I’d like to refocus here.  I don’t want the legal labor market oversaturated anymore than any other market; I couldn’t care less how many attorneys there are in the country.  I care that in a regulated labor market, JDs receive salaries that make the investment worthwhile.  Given that legal educators now assume that one practices where one goes to law school, we should be equally concerned about regional oversaturation as much as national oversaturation.  Thus, I don’t strictly care about the number of law schools the ABA accredits, just the aggregate number of law students schools admit.  Sadly, I think the ABA would be more willing to alter accreditation standards so dozens of schools fail to qualify rather than enact national and regional law student caps, even though that’d be the wiser option.

As demoralizing as these numbers can be, the legal profession should not be written off haphazardly.

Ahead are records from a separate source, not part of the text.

Calculated properties

Mn<sub>2</sub>Cl<sub>2</sub>BrI [Cm], Cu-on-Mn substitution (next to 3 Br and 3 Cl), 1 of 8 replaced by LDA (remark: doubtful: the moment doesn't fit the electron count, so bands are partly filled on this k-mesh) => net magnetic moment of the simulation cell (spin only) 5.078 μ_B, highest spin moment of any atom 4.309 μ_B
LiSc2RuO6 [P21/c], neutral O vacancy (site 2 of 3), 40-atom cell by vdW-DF2 (remark: not the ground state) => net magnetic moment of the simulation cell (spin only) 8 μ_B, highest spin moment of any atom 1.852 μ_B
B8 MgTe, Ge-on-Te substitution, 2.78% Ge doping by vdW-DF-cx => net magnetic moment of the simulation cell (spin only) 2 μ_B, highest spin moment of any atom 0.826 μ_B
rock-salt SrO [Fm-3m], Er substituting for Sr, 25% Er by r2SCAN (remark: doubtful) => net magnetic moment of the simulation cell (spin only) 2.78 μ_B, highest spin moment of any atom 2.586 μ_B
Bi<sub>2</sub>SO<sub>6</sub> [C2/c], H-on-O substitution (site 1 of 3), 4.17% H doping by r2SCAN => net magnetic moment of the simulation cell (spin only) 1 μ_B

Calculated properties

Task: estimate the GAM result for Ti2FeCoSb2(110) in I-42d (4.1 Å thick film) (remark: doubtful: it includes the strain energy of another functional's geometry).
Answer: γ_surf 1.4 J/m^2

Task: estimate the HSE06 result for Sc3Pd2Cu(110) in P4/mmm (9.2 Å thick film) (remark: doubtful: it includes the strain energy of another functional's geometry).
Answer: γ_surf 1.3 J/m^2

Task: estimate the PET-MAD-S 1.6 (machine-learned potential) result for Hf2ZnC(10-10) in P6_3/mmc (5.6 Å thick film).
Answer: γ_surf 2.3 J/m^2

Task: estimate the PET-OMat-S (machine-learned potential) result for MnAlSi(110) in I4mm (8.5 Å thick film).
Answer: γ_surf 1.7 J/m^2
DFT results

HSE06 hybrid DFT gives monoclinic Ca₅SrP₃At₃ (#8) a calculated energy band gap of 2.48 eV. In experiments on SnI2 (C2/m), the optical gap is 2.57 eV (the direct exciton band, at 13 K, by polarised reflectivity, on a single crystal). HSE06 hybrid DFT predicts that trigonal SnI₂ (#156) (+3.38% [0001]/[11̄00] shear strain) has a calculated energy band gap of 2.32 eV. GW (G0W0@HSE06) gives rhombohedral InScN₂ (#160) (+0.75% [0001] uniaxial strain) a calculated energy band gap of 2.37 eV. r2SCAN meta-GGA predicts that monoclinic AuNaC₂ (#12) has a calculated energy band gap of 1.30 eV. PBEsol+D3 gives monoclinic Zn₂CdTe₃ (#9) a calculated energy band gap of 1.17 eV. r2SCAN meta-GGA predicts that trigonal TiZrHfS₆ (#149) (constrained to the HfZrTiSe₆ lattice) has a calculated energy band gap of 1.11 eV. LDA+SOC predicts that tetragonal WMoV₂O₁₀ (#81) (remark: not the ground state) has a calculated energy band gap of 0.00 eV. r2SCAN meta-GGA gives LaYTa2O8 (P2) (+2.4% biaxial strain in the (001) plane) a calculated energy band gap of 4.50 eV. GGA-PBEsol predicts that ZnHg3Se4 (R3m) has a calculated energy band gap of 0.00 eV. r2SCAN+D3(BJ) gives orthorhombic MgGeAs₂ (#33) a calculated energy band gap of 1.29 eV. When BeSe (F-43m) at ambient pressure is measured, the band gap is 4.2 eV. r2SCAN+D4 predicts that B3 BeSe (at a pressure of 10 GPa) has a calculated energy band gap of 2.86 eV. r2SCAN meta-GGA predicts that tetragonal Ga₂CuZr (#129) has a calculated energy band gap of 0.00 eV. r2SCAN meta-GGA gives tetragonal W₅AlTa₄ (#123) a calculated energy band gap of 0.00 eV. HISS predicts that monoclinic Ca₄PNBr₂ (#10) has a calculated energy band gap of 2.51 eV. HSE06 hybrid DFT gives tetragonal GaFrO₂ (#122) a calculated energy band gap of 4.52 eV. vdW-DF-cx gives trigonal TiSi₂C₃ (#156) (at a pressure of 10 GPa) a calculated energy band gap of 0.97 eV. HSE06 hybrid DFT gives tetragonal Zn₂NbTi (#123) (+2% [100] uniaxial strain, lateral dimensions fixed) a calculated energy band gap of 0.00 eV. r2SCAN meta-GGA gives tetragonal GaB₂N₂P (#119) (biaxially strained by -0.5% in the (110) plane) a calculated energy band gap of 1.18 eV. HISS+SOC predicts that Mo3Rh5 (Amm2) has a calculated energy band gap of 0.00 eV. GGA-PBEsol gives tetragonal ZnAu₃ (#123) a calculated energy band gap of 0.00 eV. HSE06 hybrid DFT gives tetragonal Zn₄S₂SeTe (#121) a calculated energy band gap of 2.30 eV. MS-B86bl gives Cu3Au-type Ir₃Hf (+2.25% [001]/[110] shear strain) a calculated energy band gap of 0.00 eV. AK13 gives tetragonal AlCsF₄ (#123) a calculated energy band gap of 9.11 eV. HSE06 hybrid DFT predicts that ScAgCr2O8 (I-4m2) (at 7.5 GPa) has a calculated energy band gap of 1.69 eV. TASK predicts that tetragonal LuYPSbO₈ (#119) (constrained to the YLuPAsO₈ lattice) has a calculated energy band gap of 4.85 eV. DFT-LDA predicts that orthorhombic GeSSe (#65) has a calculated energy band gap of 0.93 eV. LAK predicts that orthorhombic AgPSe (#62) has a calculated energy band gap of 0.00 eV. r2SCAN meta-GGA gives ZrV2O (Cmmm) a calculated energy band gap of 0.00 eV. WC gives trigonal AlSiP (#156) a calculated energy band gap of 0.91 eV. HSE06 hybrid DFT predicts that monoclinic BiK₂YSeS₃ (#6) has a calculated energy band gap of 2.69 eV. LMBJ predicts that tetragonal Na₄RbCs₃Se₂Te₂ (#107) has a calculated energy band gap of 3.75 eV. GGA-PBEsol gives trigonal Ba₂H₂O₂ClBr (#156) (constrained to the Sr₂H₂O₂ClBr lattice) a calculated energy band gap of 4.75 eV.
NaHMn2O5 (Cm) was studied in SCAN (remark: not the ground state), where its net magnetization equals 0.70 Bohr magnetons per atom.

Within PBE, Y3Fe4Sn4 (Immm) is found to have a net magnetization of 0.85 Bohr magnetons per atom.

Within LDA, TiWCo3Ni3 (Pmm2) (on the lattice of TiWRu3Ni3) is found to have a net magnetization of 0.07 Bohr magnetons per atom.

MnSb2VO6 (C2/c) was studied in PBE+U, where its net magnetization equals 0.60 Bohr magnetons per atom.

Within PBE, Fe3C2Ge (P63/mmc) is found to have a net magnetization of 0.31 Bohr magnetons per atom.

TlFeHf2F11 (C2/m) was studied in r2SCAN, where its net magnetization equals 0.27 Bohr magnetons per atom.

Within PBE, Gd2SeP (R-3m) (+1.5% (0001) biaxial strain, out-of-plane dimension fixed) is found to have a net magnetization of 0.00 Bohr magnetons per atom.

Within PBE, BaYAgCuO5 (P4mm) ((001)-plane biaxial strain: -1%) (remark: doubtful) is found to have a net magnetization of 0.05 Bohr magnetons per atom.

AgCrSSe (R3m) (at 1.5 GPa) was studied in PBEsol+U, where its net magnetization equals 0.75 Bohr magnetons per atom.

Within r2SCAN, post-perovskite calcium iridate (at 16 GPa) (remark: doubtful) is found to have a net magnetization of 0.20 Bohr magnetons per atom. In the lab, CaIrO3 (Cmcm) at ambient pressure shows a saturation moment per atom of 0.008 μB (polycrystal, 5 K, SQUID magnetometry).

MgCo6Ga6 (P6/mmm) was studied in PBE (remark: doubtful), where its net magnetization equals 0.27 Bohr magnetons per atom.

Within PBEsol, CePd2Ga2 (P4/nmm) ((110)-plane biaxial strain: +1.5%) is found to have a net magnetization of 0.14 Bohr magnetons per atom.

CdMnSiO5 (C2/c) was studied in PBE+U, where its net magnetization equals 0.38 Bohr magnetons per atom.

TiTaO4 (P-421m) was studied in AM05, where its net magnetization equals 0.14 Bohr magnetons per atom.

Within LDA, Ca3FeN3 (P63/m) is found to have a net magnetization of 0.00 Bohr magnetons per atom.

Within r2SCAN, NiZn3 (Pm-3m) (in the NiPt3 lattice) is found to have a net magnetization of 0.00 Bohr magnetons per atom.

Calculated properties

formula & space group & functional & result \\
\hline
triclinic Ca$_{2}$As$_{2}$O$_{7}$ & P-1 & r²SCAN & elastic modulus c$_{11}$ 187 GPa; elastic modulus c$_{12}$ 56.3 GPa; elastic modulus c$_{13}$ 68.0 GPa; elastic modulus c$_{22}$ 194 GPa; elastic modulus c$_{23}$ 41.3 GPa; elastic modulus c$_{33}$ 144 GPa \\
K2CaZr(C2O4)4·8H2O & I-4 & r2SCAN+rVV10 & effective mass of holes in the a–b plane 4.9 mₑ; m*$_{h}$,∥c 30 mₑ \\
orthorhombic Ca$_{5}$Au$_{10}$Cd$_{2}$ & Cmce & r²SCAN & mean atomic volume 21.3 A^3/atom \\
orthorhombic LaVSe$_{3}$ & Pnma & r²SCAN & formation energy per atom -1.67 eV atom⁻¹ \\
orthorhombic DySnGe & Cmcm & r²SCAN & ε$_{2}$^inter(3 eV) 17; ε$_{2}$^inter(5 eV) 9.4 \\
monoclinic Ag$_{3}$Ga(PO$_{4}$)$_{2}$ & C2/m & r²SCAN & electric field gradient (EFG) V$_{zz}$ at gallium nuclei 1.83 ×10²¹ V/m²; η of the EFG at Ga 0.42; Ga quadrupolar coupling magnitude 7.55 MHz; Ga NQR frequency ν$_{NQR}$ (highest line) 3.89 MHz; electric field gradient (EFG) V$_{zz}$ at phosphorus nuclei -0.87 ×10²¹ V/m²; η of the EFG at P 0.15 \\
hexagonal Y$_{3}$Sc$_{3}$IrTe$_{2}$ & P-62m & r²SCAN & Bader partial charge averaged over Y sites 1.33 e; Bader partial charge averaged over Sc sites 1.19 e; Bader partial charge averaged over Ir sites -3.86 e; Bader partial charge averaged over Te sites -1.86 e \\
orthorhombic CeRhGe & Pnma & r²SCAN & L* (CIELAB colour) 75; CIELAB red-green coordinate a* 0.00; b* (CIELAB color) 2; chroma C* 2 \\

* Ti5Si3 in P63/mcm, Cl on Si's site: RPBE + defect scattering theory (remark: not checked against measurements; only the initial slope, as a whole at.% may add far less) residual resistivity in the dilute limit (averaged over directions) 22.7 μΩ cm per at.%
* Ir(111), with a quarter layer of O in fcc hollows (2×2), surface O atom (bonded to Ir, and to P of the adsorbate; 0.9 Å above the adsorbate-free surface's top heavy atom) beside reacted PCl3 (split into Cl2P (on Ir and O) and Cl (on Ir)), coverage 0.98 per nm²: PBEsol ΔSCF on r2SCAN+rVV10 geometries (remark: its lab check passed, but had no case like this; other products may be lower) core-level O 1s binding energy (from the Fermi level, calibrated to one measured line) 530.48 eV
* β-silicon nitride, phosphorus-on-silicon substitution next to the oxygen interstitial, minimum-energy configuration at every charge state: HSE06 (remark: the pair may not be bound; it may have changed its form; not checked against measurements) change in formation energy at -2% biaxial strain in the (001) plane (charge +1, Fermi level at the valence band top) 129 meV
* the gas-phase reaction Te(SiMe3)2 + H2O → Te(SiMe3)(OH) + SiHMe3: transition-state theory on ωB97M-V//PBE0-D3(BJ) (remark: not checked against measurements; the barrier from the reactants' complex may be much higher) log10 of the rate per molecule in s⁻¹ under 100 Pa of the co-reactant (200 °C) -31.4, log10 of the rate per molecule in s⁻¹ under 100 Pa of the co-reactant (300 °C) -25.4, log10 of the rate per molecule in s⁻¹ under 100 Pa of the co-reactant (400 °C) -21.2
* IGZO (InGaZnO₄) in P2/m, silicon-on-gallium substitution next to the fluorine interstitial, Ga and Zn ordered in rows, charge +1, spin 1/2, about C1 symmetry, nucleus: O with 1 Ga at 1.87 Å and 2 Zn at 1.96 to 2.05 Å, 2.25 Å from the atom with the most spin: HSE06 (remark: a lower, rearranged state exists) isotropic ¹⁷O hyperfine coupling a -77.8 MHz, axial ¹⁷O hyperfine coupling b (A∥ = a + 2b) -53.7 MHz, quadrupole coupling eQVzz/h of ¹⁷O -4.30 MHz, field-gradient asymmetry η 0.76, net spin on the atom (in its Voronoi cell) 0.322 electrons, net s spin on the atom (in its PAW sphere) 0.012 electrons
* bare W(110) slab, reaction MoCl5 → MoCl4* + Cl* at a full inhibitor layer of p-toluidine (bound by toluidine → C7H8N* + ½ H2; 2.0 per nm²), less one molecule per cell,, simulation cell cross-section 1.48 nm²: optB88-vdW//r2SCAN+rVV10 (remark: not checked against measurements; other bonds change too) reaction energy (from the separated reactants to the adsorbed products) -7.10 eV
* two-Si-backed N dangling-bond trap near Si₃N₄ on polar-face Al₀.₂₅Ga₀.₇₅N, 4.8 Å into the amorphous Si3N4 from interface 2, the N face, (000-1), of Al0.25Ga0.75N against Si3N4, total charge 0, reaction: N• + H2 → N-H + H: HISS + transition-state theory with a kT/h prefactor (remark: one path at one site in one model; not checked against measurements) log10 of the zero-point-corrected reverse rate per second (at 125 °C) 5.7, log10 of the zero-point-corrected reverse rate per second (at 400 °C) 8.9
* amorphous-phase Ga₂O₃, O atom (bonded to 3 Ga at 1.88 to 1.91 Å), defect-free quenched configuration #4: r²SCAN (remark: such values missed their lab check; a learned potential made the glass) quadrupole coupling C_Q of ¹⁷O 6.02 MHz, field-gradient asymmetry η 0.38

CdIrNiPb (F-43m, #216) was studied in SevenNet-0 (machine-learned potential), where its lowest optical phonon at the zone centre (negative if imaginary) equals 50.89 cm⁻¹.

Calculated properties

a (1 1 0)-oriented HgZnSe2 surface in I-42d (6.3 Å film) was studied in HSE, where its ionization potential (IP) equals 6.06 eV.
Within HSE, the (010) surface of InAlS2 in Ima2 (4.5 Å film) is found to have an ionization potential (IP) of 5.81 eV.
a (1 0 0)-oriented Cs2GeF2Cl4 surface in I4/mmm (14.0 Å film) was studied in DFT-LDA, where its ionization potential (IP) equals 6.82 eV.
a (1 1 0)-oriented Al2O3 surface in C2/c (9.3 Å film) was studied in DFT-LDA, where its ionization potential (IP) equals 8.01 eV.
Within optB88-vdW, the (100) surface of arsenopyrite-type RhP2 in P21/c (15.8 Å film) is found to have an ionization potential (IP) of 5.43 eV.
a (11-20)-oriented LiNbO2 surface in R3m (8.7 Å film) was studied in r²SCAN, where its ionization potential (IP) equals 3.14 eV.
Within HSEsol, a sheet of WMoS2Se2 in C2/m (2 layers) is found to have an ionization potential (IP) of 6.28 eV.
Within HSE, a (1 0 0)-oriented CdZnSSe surface in Pmn21 (6.1 Å film) is found to have an ionization potential (IP) of 6.54 eV.
Within TM, the (100) surface of Cs3TaO4 in I-42m (15.3 Å film) is found to have an ionization potential (IP) of 4.47 eV.
A free-standing 2D crystal of ScBiTe3 in R3m (1 layer) was studied in SOGGA (remark: doubtful), where its ionization potential (IP) equals 5.77 eV.
A neutral hafnium-site vacancy (site 3 of 3) in a sheet of Hf3ZrS2Se6 (36-atom cell) was studied in GGA-PBEsol, where its ionization potential (IP) equals 5.84 eV.
Within HISS, the (010) surface of MgPb3S3Se in Cm (4.1 Å film) is found to have an ionization potential (IP) of 5.69 eV.
Within SCAN, a free-standing 2D crystal of Bi2Sb2STe5 in Cm (2 layers) is found to have an ionization potential (IP) of 5.06 eV.
A free-standing 2D crystal of Sn3Se3S in P21/m (2 layers) was studied in HSE, where its ionization potential (IP) equals 5.03 eV.
Within HISS+SOC, a (0 1 0)-oriented SrAgBiSe3 surface in P21/m (4.2 Å film) is found to have an ionization potential (IP) of 5.88 eV.
a (1 1 0)-oriented SnGe3 surface in Pmm2 (7.1 Å film, hydrogen-capped) was studied in HSE, where its ionization potential (IP) equals 5.30 eV.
{"compound": "LiSrBO3", "space_group": "#14", "system": "Ga substitutional on B (Ga_B), 1 out of 4", "method": "r²SCAN", "substitution energy [eV]": 3.8}
{"compound": "Ni3N", "space_group": "P6322", "system": "P substituting for N, 25% P", "method": "PBEsol+DMFT", "largest lasting moment of a d shell in the paramagnet [μB]": 0.100, "largest instantaneous moment of a d shell [μB]": 1.074}
{"compound": "HfAu5", "space_group": "Cmmm", "method": "MS-PBEl", "remark": "doubtful: it includes the strain energy of another functional's geometry", "formation energy [eV per atom]": -0.3}
{"compound": "Ba2BiNbO6", "space_group": "#15", "system": "Zr substitutional on Bi (Zr_Bi), 1 out of 4", "method": "r2SCAN+rVV10", "remark": "doubtful: it includes the strain energy of another functional's geometry", "substitution energy [eV]": -5.9}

Computed values

1. In6GaSb2As5 in R3m: r2SCAN formation energy -0.34 eV atom⁻¹
2. RbIBr<sub>2</sub> in #166: PET-OMAD-S+D3(BJ) (machine-learned potential) formation energy -1.28 eV atom⁻¹
3. SnPbGe2Si2 in P-1: LAK (remark: doubtful: it includes the strain energy of another functional's geometry) formation energy 0.21 eV atom⁻¹
4. ordered Sn<sub>0.5</sub>Si<sub>0.5</sub>Ge<sub>2</sub>N<sub>4</sub> in #6: PET-OMAD-S+D3(BJ) (machine-learned potential) formation energy -0.32 eV atom⁻¹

DFT results

| Compound | Space group | Theory | Theoretical bandgap energy [eV] | experimental value |
|---|---|---|---|---|
| NbCs<sub>2</sub>SeBr<sub>5</sub> | I4mm, #107 | HSE06 | 2.19 | - |
| ordered SnSe<sub>0.25</sub>S<sub>0.75</sub> | Pm, #6 | HSE06 | 1.02 | SnSe0.25S0.75 (alloy, orthorhombic, Pnma): smallest direct gap = 1.2 eV (film, UV-Vis transmission) |
| Co5PdSe8 | F-43m | HSE06 | 0.00 | - |
| RuP<sub>2</sub>O<sub>7</sub> | P-1, #2 | HSE06 | 2.28 | - |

First-principles data

PBE+rVV10L gives ScCu2 in I4/mmm (+0.8% equibiaxial strain in (001)) an average DOS within approximately ±0.2 eV of the Fermi level of 0.394 states/eV per atom, a mean Fermi speed of 5.004 10⁵ m/s, a strain-induced change in total energy of 0.763 meV/atom and a mean in-plane stress σ∥ (positive = tensile) of 1.183 GPa.
SCAN predicts that YNbO4 in P-4m2 (external pressure of 10 GPa) (remark: doubtful) has an effective mass of electrons of 0.67 m_0.
PBE predicts that MnP-type PdSi has a volume per atom of 15.1 A^3/atom. In the lab, it shows a volume of 14.65 Å³/atom (diffraction).
PET-OMAD-S (machine-learned potential) gives Si8C7Ge in Pm (remark: without LO-TO splitting) a highest optical phonon frequency at Γ of 865 cm⁻¹.
PBE predicts that KYS2 in R-3m (on the lattice of KBiS2) has a computed energy gap of 2.50 eV. Measurements on KYS2 (R-3m) find a band gap of 4.01 eV (doped, band edge in photoluminescence excitation).
PBEsol gives CdMnTe2 in P3m1 (external pressure of 1.5 GPa) a volume per atom of 31.0 A^3/atom.
PET-MAD-S 1.6 (machine-learned potential) gives AlN in Fm-3m (-1.6% biaxial strain in the (111) plane) a volume per atom of 8.0 A^3/atom. Experimentally, unstrained AlN (P63mc) has a volume of 10.43 Å³/atom (diffraction).
LDA predicts that KScO2 in R-3m (+1.6% equibiaxial strain in (0001)) (remark: without LO-TO splitting) has a highest optical phonon frequency at Γ of 525 cm⁻¹.
PBEsol predicts that LaAlO3 in P3m1 has a volume per atom of 13.0 A^3/atom. Experimentally, LaAlO3 (Pm-3m) has a volume of 11.08 Å³/atom (diffraction).
PBE0@PBE gives KTaO3 in Pm-3m (+1.6% (001) biaxial strain, out-of-plane dimension fixed) a computed smallest valence-to-conduction band gap at the same k-point of 5.106 eV. Experimentally, unstrained KTaO3 (Pm-3m) has a smallest direct gap of 4.15 eV (295 K, spectroscopic ellipsometry).
PW91 predicts that MoAg in R-3m (remark: doubtful) has a mean Fermi speed of 6.110 10⁵ m/s.
LDA gives Ga2CS in P3m1 a bulk modulus K of 99 GPa.
PBE gives Al3PAsSb in P3m1 (external pressure of 4 GPa) (remark: without LO-TO splitting) a highest optical phonon frequency at Γ of 431 cm⁻¹.
HSE06 gives CO2 in R32 a computed smallest valence-to-conduction band gap at the same k-point of 8.279 eV.
rev-vdW-DF2 predicts that SnReSe4 in P-6m2 (+0.8% biaxial strain in the (0001) plane) has a volume per atom of 23.2 A^3/atom.
LDA gives MoReTe4 in P-6m2 (remark: doubtful: it includes the strain energy of another functional's geometry) a ΔHf of -0.05 eV atom⁻¹.
LDA predicts that HfZrCl8 in P2 (-1% biaxial strain in the (100) plane) has a computed smallest valence-to-conduction band gap at the same k-point of 3.470 eV.
LDA predicts that NbN in P6_3mc has a volume per atom of 12.7 A^3/atom. When NbN (Fm-3m) is measured, the volume is 10.57 Å³/atom (diffraction).
PBEsol gives half-Heusler IrMnSb in F-43m (under uniaxial strain of -2.4% in the [001] direction) a computed energy gap of 0.00 eV.
PBEsol gives a 2D sheet of VReS2Se2 a ΔHf of -0.73 eV atom⁻¹.
PET-OMAD-S (machine-learned potential) predicts that ordered AlAs0.5Sb0.5 in R3m (-1% equibiaxial strain in (11-20)) (remark: without LO-TO splitting) has a highest optical phonon frequency at Γ of 358 cm⁻¹.
PBEsol predicts that YSc2GaN4 in Cm (external pressure of 4 GPa) has an effective mass of electrons of 0.29 m_0.
PBEsol gives SrMnSbF in P4/nmm (-1.5% uniaxial strain along [001]) a strain averaged over the two transverse directions of 0.495 %.
r2SCAN gives ZrTaCN in P4/mmm (+0.8% uniaxial strain along [001]) an average DOS within approximately ±0.2 eV of the Fermi level of 0.326 states/eV per atom, a mean Fermi speed of 8.838 10⁵ m/s, a strain-induced change in total energy of 1.080 meV/atom and an applied uniaxial stress (σ > 0 for tension) of 4.282 GPa.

compound; space group; case; method; lowest optical phonon at the zone centre (negative if imaginary) [cm⁻¹]
Na3Li2Cl5; C2/m; -; AM05; 53.04
TiSe2; -; sheet, on the lattice of TiS2; SevenNet-0 (machine-learned potential); 104.1
HgZnS2; P3m1; -; MACE-MPA-0+D3(BJ) (machine-learned potential); 44.90
cubic cesium lead tribromide; Pm-3m, no. 221; -2.4% uniaxial strain along [111], other dimensions held; SevenNet-l3i5 (machine-learned potential); 10.75
KMgScH6; P-6m2; -; MACE-MPA-0 (machine-learned potential); -699.2
ordered Sr0.5Ca0.5TaO3; Amm2, no. 38; -; SevenNet-0 (machine-learned potential); 66.12
W2C; Pbcn; -0.8% uniaxial strain along [001]; PET-OMat-S (machine-learned potential); 102.9
ordered IrGe0.125Si0.875; R3, no. 146; -; SevenNet-l3i5 (machine-learned potential); 22.02
Ti2IrCu; P4/mmm, no. 123; -; PET-OMat-S (machine-learned potential); 98.94
barium diselenide; I4/mmm, no. 139; -; MACE-MPA-0+D3(BJ) (machine-learned potential); 38.59
rock salt zirconium mononitride; Fm-3m, no. 225; +1.5% uniaxial strain along [001], other dimensions held; MACE-MPA-0 (machine-learned potential); 385.4
Na2Mg3Te4; P-43m, no. 215; -; PET-OMAD-S (machine-learned potential); 51.02
antimony arsenide; R3m, no. 160; +1.5% shear strain between [11-20] and [0001]; r²SCAN; 139.6
ordered Ge0.125Si0.875; Amm2, no. 38; -; GFN1-xTB (tight binding); 77.18
BeCd2ZnSe4; Pm, no. 6; -; MACE-MPA-0 (machine-learned potential); 26.30
RuPt; P4/mmm, no. 123; -; PBE; 153.7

PBE run on SnSi3 [P3m1, No. 156], (11-20)-oriented surface, d_slab = 8.1 Å, hydrogen termination finished: surface energy relative to the bulk and H2 molecules = 0.097 J/m²
PBEsol run on ScHfSi [P63/mmc], (11-20) surface, 4.7 Å film finished: mean distance to the nearest neighbour = 2.828 Å, distance between the film's outermost nuclei = 3.114 Å, shortest distance between two atoms = 2.824 Å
DFT results

Compound; Symmetry; Case; Theory; Remark; me* [m0]
carbon ditelluride; Pbcn, #60; +0.8% biaxial strain in the (001) plane; DFT (LDA); doubtful; 0.69
CH3F; P21/c, #14; -; r2SCAN+D3(BJ); -; 1.02
Mg5ZnSe3Te3; P3m1, #156; +1.5% biaxial strain in the (11-20) plane; DFT-HSE06; -; 0.19
InGa5Te3Se3; Cm, #8; -; rev-vdW-DF2; -; 0.14
Ca2Ti2S3O3; Fmm2; -; GAM; doubtful; 0.51
NaUO3; Pm-3m; -; DFT-HSE06; -; 1.27
Cs2SnPbSe6; P1, #1; -2% biaxial strain in the (001) plane; DFT-r2SCAN; -; 0.61
CaSbO3; C2/m, #12; -; DFT-r2SCAN; -; 0.43
Mg2CdZnS4; Cm; at 6 GPa; DFT-PBEsol; -; 0.20
CS14; R-3m, #166; -; r2SCAN-L; -; 0.74
zinc molybdate; C2/c, #15; -; DFT (LDA); -; 3.99
tin disulfide; R-3m, #166; +1.5% biaxial strain in the (10-10) plane, other dimensions held; vdW-DF; -; 0.58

The ray of hope for comet-riders in the legal profession’s Oort Cloud is that I think everything will turn out all right for today’s law students and new practitioners.  We will have stunted careers compared to the class of 1980, but as Vedder above points out, current higher education funding methods are not sustainable.  Crichton is also right that juris doctor output is similarly unsustainable.  The quicker everyone gets this, the quicker it will end, but oh will it end.

[i] Crichton apparently used the ABA’s 2009 graduate figure of 43,588 JDs.  His argument remains valid.